Fiercest hurricane Wilma threatens Mexico, Florida
Hurricane Wilma became the fiercest Atlantic hurricane ever seen as it churned toward western Cuba and Mexico's Yucatan peninsula yesterday, and threatened densely populated Florida after having already killed 10 people in Haiti. The season's...
Hurricane Wilma became the fiercest Atlantic hurricane ever seen as it churned toward western Cuba and Mexico's Yucatan peninsula yesterday, and threatened densely populated Florida after having already killed 10 people in Haiti.
The season's record-tying 21st storm, fuelled by the warm waters of the northwest Caribbean Sea, intensified with unexpected and unprecedented speed into a Category 5 hurricane, the top rank on the five-step scale of hurricane intensity.
A US Air Force reconnaissance plane measured maximum sustained winds of 280 kph, with higher gusts, the US National Hurricane Centre said.
The plane also recorded a minimum pressure of 882 millibars, the lowest value ever observed in the Atlantic basin. The previous record was for Hurricane Gilbert at 888 millibars, which hit Mexico in 1988. That meant Wilma was stronger than any storm on record, including both Katrina, which devastated New Orleans in late August, and Rita, which hit the Texas-Louisiana coast last month.
"People need to be prepared. Get ready for this," said Police Chief Bill Mauldin of Key West, a vulnerable city at the tip of the low-lying Florida Keys island chain.
Authorities in the Keys told tourists to start leaving yesterday. The islands' 80,000 residents would be told to evacuate today, they said.
Storm warnings were in force for Honduras in Central America, where more than 1,000 people died this month after Hurricane Stan triggered mudslides that buried entire villages. Warnings were also in force for the Yucatan, Cuba, Belize and the Cayman Islands.
Wilma's rains have already killed up to 10 people in mudslides in deforested and impoverished Haiti, civil protection officials said.
The storm, which boasted an unusually tight eye of just 3.7 to 7.4 kilometres, was expected to bring rainfall of up to 64 centimetres to mountainous parts of Cuba, and up to 38 centimetres to Jamaica and the Cayman Islands, a wealthy British colony south of Cuba.
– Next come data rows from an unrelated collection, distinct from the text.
MoNb2S8V [Pmm2, orthorhombic], As dopant on a S site (next to 1 Mo and 2 Nb), 6.25% As by PBEsol+DMFT → maximum PM-phase persistent d-shell moment 0.781 μ_B, maximum instantaneous local moment of a d shell 1.911 μ_B
AgLaSeTe [P2_1/c, monoclinic], Co dopant on an Ag site, 12.5% Co by PBEsol+DMFT → maximum PM-phase persistent d-shell moment 1.933 μ_B, maximum instantaneous local moment of a d shell 1.999 μ_B
Co3MoRh3Ta [P-6m2, hexagonal] by PBEsol+DMFT → maximum PM-phase persistent d-shell moment 0.394 μ_B, maximum instantaneous local moment of a d shell 1.800 μ_B
Nb3S8V [Imm2, orthorhombic] by PBEsol+DMFT → maximum PM-phase persistent d-shell moment 0.782 μ_B, maximum instantaneous local moment of a d shell 1.906 μ_B, m*/m_band 1.402
Ga9YZr2 [P4/mmm, tetragonal], Ti dopant on a Zr site, 1 in 4 by PBEsol+DMFT → maximum PM-phase persistent d-shell moment 0.143 μ_B, maximum instantaneous local moment of a d shell 1.640 μ_B
Mg6NiO8 [Fm-3m, cubic] by PBEsol+DMFT → maximum PM-phase persistent d-shell moment 0.042 μ_B, maximum instantaneous local moment of a d shell 1.171 μ_B
GaNi3Te2 [P6_3/mmc, hexagonal], two-dimensional crystal, 1 layer by PBEsol+DMFT → maximum PM-phase persistent d-shell moment 0.086 μ_B, maximum instantaneous local moment of a d shell 0.997 μ_B, m*/m_band 1.317
AlNi5 [Cmmm, orthorhombic] by PBEsol+DMFT → maximum PM-phase persistent d-shell moment 0.189 μ_B, maximum instantaneous local moment of a d shell 1.020 μ_B
BaNiO3 (barium nickelate) [P6_3mc, hexagonal] by PBEsol+DMFT → maximum PM-phase persistent d-shell moment 0.040 μ_B, maximum instantaneous local moment of a d shell 1.181 μ_B
VO2 (vanadium dioxide) [P-1, triclinic], (1 0 0) face, 4.6 Å film by PBEsol+DMFT → maximum PM-phase persistent d-shell moment 0.982 μ_B, maximum instantaneous local moment of a d shell 1.600 μ_B
Mn12Co12WGe11 [P-62m] by PBEsol+DMFT → maximum PM-phase persistent d-shell moment 2.787 μ_B, maximum instantaneous local moment of a d shell 3.120 μ_B
Fe6InN2Zn [Fm-3m, cubic], neutral In vacancy defect, 40-atom cell by PBEsol+DMFT → maximum PM-phase persistent d-shell moment 1.387 μ_B, maximum instantaneous local moment of a d shell 2.151 μ_B
Co3Pd [P4/mmm, tetragonal], Ir dopant on a Pd site, 1 in 8 by PBEsol+DMFT → maximum PM-phase persistent d-shell moment 1.139 μ_B, maximum instantaneous local moment of a d shell 1.733 μ_B
CoNi2Ru [R-3m, rhombohedral], (10-10) face, 4.4 Å film by PBEsol+DMFT → maximum PM-phase persistent d-shell moment 1.498 μ_B, maximum instantaneous local moment of a d shell 1.831 μ_B, m*/m_band 2.813
NiTeO4 [P21/c], N substituting for O (next to 2 Ni and 1 Te), 1 in 24 by PBEsol+DMFT → maximum PM-phase persistent d-shell moment 1.855 μ_B, maximum instantaneous local moment of a d shell 1.899 μ_B
NiO4V [C2/m, monoclinic], (0 0 1) face, 18.0 Å film by PBEsol+DMFT → maximum PM-phase persistent d-shell moment 1.131 μ_B, maximum instantaneous local moment of a d shell 1.502 μ_B, m*/m_band 3.855
ZrPd2Au [I4/mmm] by PBEsol+DMFT → maximum PM-phase persistent d-shell moment 0.000 μ_B, maximum instantaneous local moment of a d shell 0.726 μ_B, m*/m_band 1.006
FeMnSi2 [Fm-3m, cubic], Re dopant on a Mn site, 1 in 8 by PBEsol+DMFT → maximum PM-phase persistent d-shell moment 0.298 μ_B, maximum instantaneous local moment of a d shell 1.781 μ_B
TiCuSb [I4/mmm], (001) surface, 6.7 Å film by PBEsol+DMFT → maximum PM-phase persistent d-shell moment 0.441 μ_B, maximum instantaneous local moment of a d shell 1.710 μ_B, m*/m_band 1.396
MgMnSc2 [P4/mmm, tetragonal], (1 1 0) face, 6.7 Å film by PBEsol+DMFT → maximum PM-phase persistent d-shell moment 2.303 μ_B, maximum instantaneous local moment of a d shell 2.845 μ_B
Cr2O8Sr3 [C2, monoclinic], (1 0 0) face, 12.9 Å film by PBEsol+DMFT → maximum PM-phase persistent d-shell moment 1.752 μ_B, maximum instantaneous local moment of a d shell 2.198 μ_B, m*/m_band 4.207
MnSb2 (manganese diantimonide) [Pa-3, cubic], (1 1 1) face, 11.2 Å film by PBEsol+DMFT → maximum PM-phase persistent d-shell moment 3.357 μ_B, maximum instantaneous local moment of a d shell 3.523 μ_B
MnS6Te2 [C2/m, monoclinic], neutral Mn antisite on the Te site, 27-atom cell by PBEsol+DMFT → maximum PM-phase persistent d-shell moment 3.267 μ_B, maximum instantaneous local moment of a d shell 3.488 μ_B
Fe2Co [P-6m2], (11-20) surface, 3.6 Å film by PBEsol+DMFT → maximum PM-phase persistent d-shell moment 2.645 μ_B, maximum instantaneous local moment of a d shell 2.830 μ_B
La3Mn2O14Sb3 [R-3m, rhombohedral] by PBEsol+DMFT → maximum PM-phase persistent d-shell moment 4.854 μ_B, maximum instantaneous local moment of a d shell 4.869 μ_B
Co5Fe2Ni3 [P3m1, trigonal] by PBEsol+DMFT → maximum PM-phase persistent d-shell moment 1.433 μ_B, maximum instantaneous local moment of a d shell 2.222 μ_B
AlMn2Si, slab cut parallel to the (100) plane, about 8 Å thick (on the ordered crystal's own axes), with Zn for the outermost Al by PBEsol+DMFT → maximum PM-phase persistent d-shell moment 2.707 μ_B, maximum instantaneous local moment of a d shell 3.041 μ_B
InOSc2Ti [P4/mmm, tetragonal] by PBEsol+DMFT → maximum PM-phase persistent d-shell moment 0.542 μ_B, maximum instantaneous local moment of a d shell 1.694 μ_B
Rh7Co2 [P-31m] by PBEsol+DMFT (remark: not the ground state) → maximum PM-phase persistent d-shell moment 0.904 μ_B, maximum instantaneous local moment of a d shell 1.730 μ_B
Al2Fe3MnZn2 [Fmmm, orthorhombic] by PBEsol+DMFT → maximum PM-phase persistent d-shell moment 2.930 μ_B, maximum instantaneous local moment of a d shell 3.207 μ_B
Cr2MnO8W [Cmmm, orthorhombic] by PBEsol+DMFT → maximum PM-phase persistent d-shell moment 2.964 μ_B, maximum instantaneous local moment of a d shell 3.123 μ_B
VS [Pnma], (110) surface, 4.1 Å film by PBEsol+DMFT → maximum PM-phase persistent d-shell moment 0.594 μ_B, maximum instantaneous local moment of a d shell 1.963 μ_B, m*/m_band 1.574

Honduras and Mexico could expect up to 30 centimetres of rain, the hurricane centre said.
By 11 a.m. EDT (1500 GMT), the hurricane was about 520 kilometres southeast of Cozumel, Mexico.
Wilma was the 21st storm of the Atlantic hurricane season, tying a record set in 1933. It was also the 12th hurricane and tied the record for most hurricanes in a season set in 1969.
The season still has six weeks left to run but has already spawned three of the most intense hurricanes on record - Katrina, Rita and now Wilma. Hurricane experts say the Atlantic has swung back into a period of heightened storm activity that could last another 20 years. Climatologists also fear global warming could be making the storms more intense.
Wilma was moving west-northwest at 11 kph. A turn toward the northwest was expected in the next 24 hours. Once in the south-eastern Gulf of Mexico, Wilma was expected to make a sharp turn to the northeast, toward Florida.
The storm was not expected to threaten New Orleans or Mississippi, where Hurricane Katrina killed more than 1,200 people and caused more than $30 billion in insured damage.
It was also expected to miss oil and gas facilities in the Gulf of Mexico still reeling from Katrina and Rita.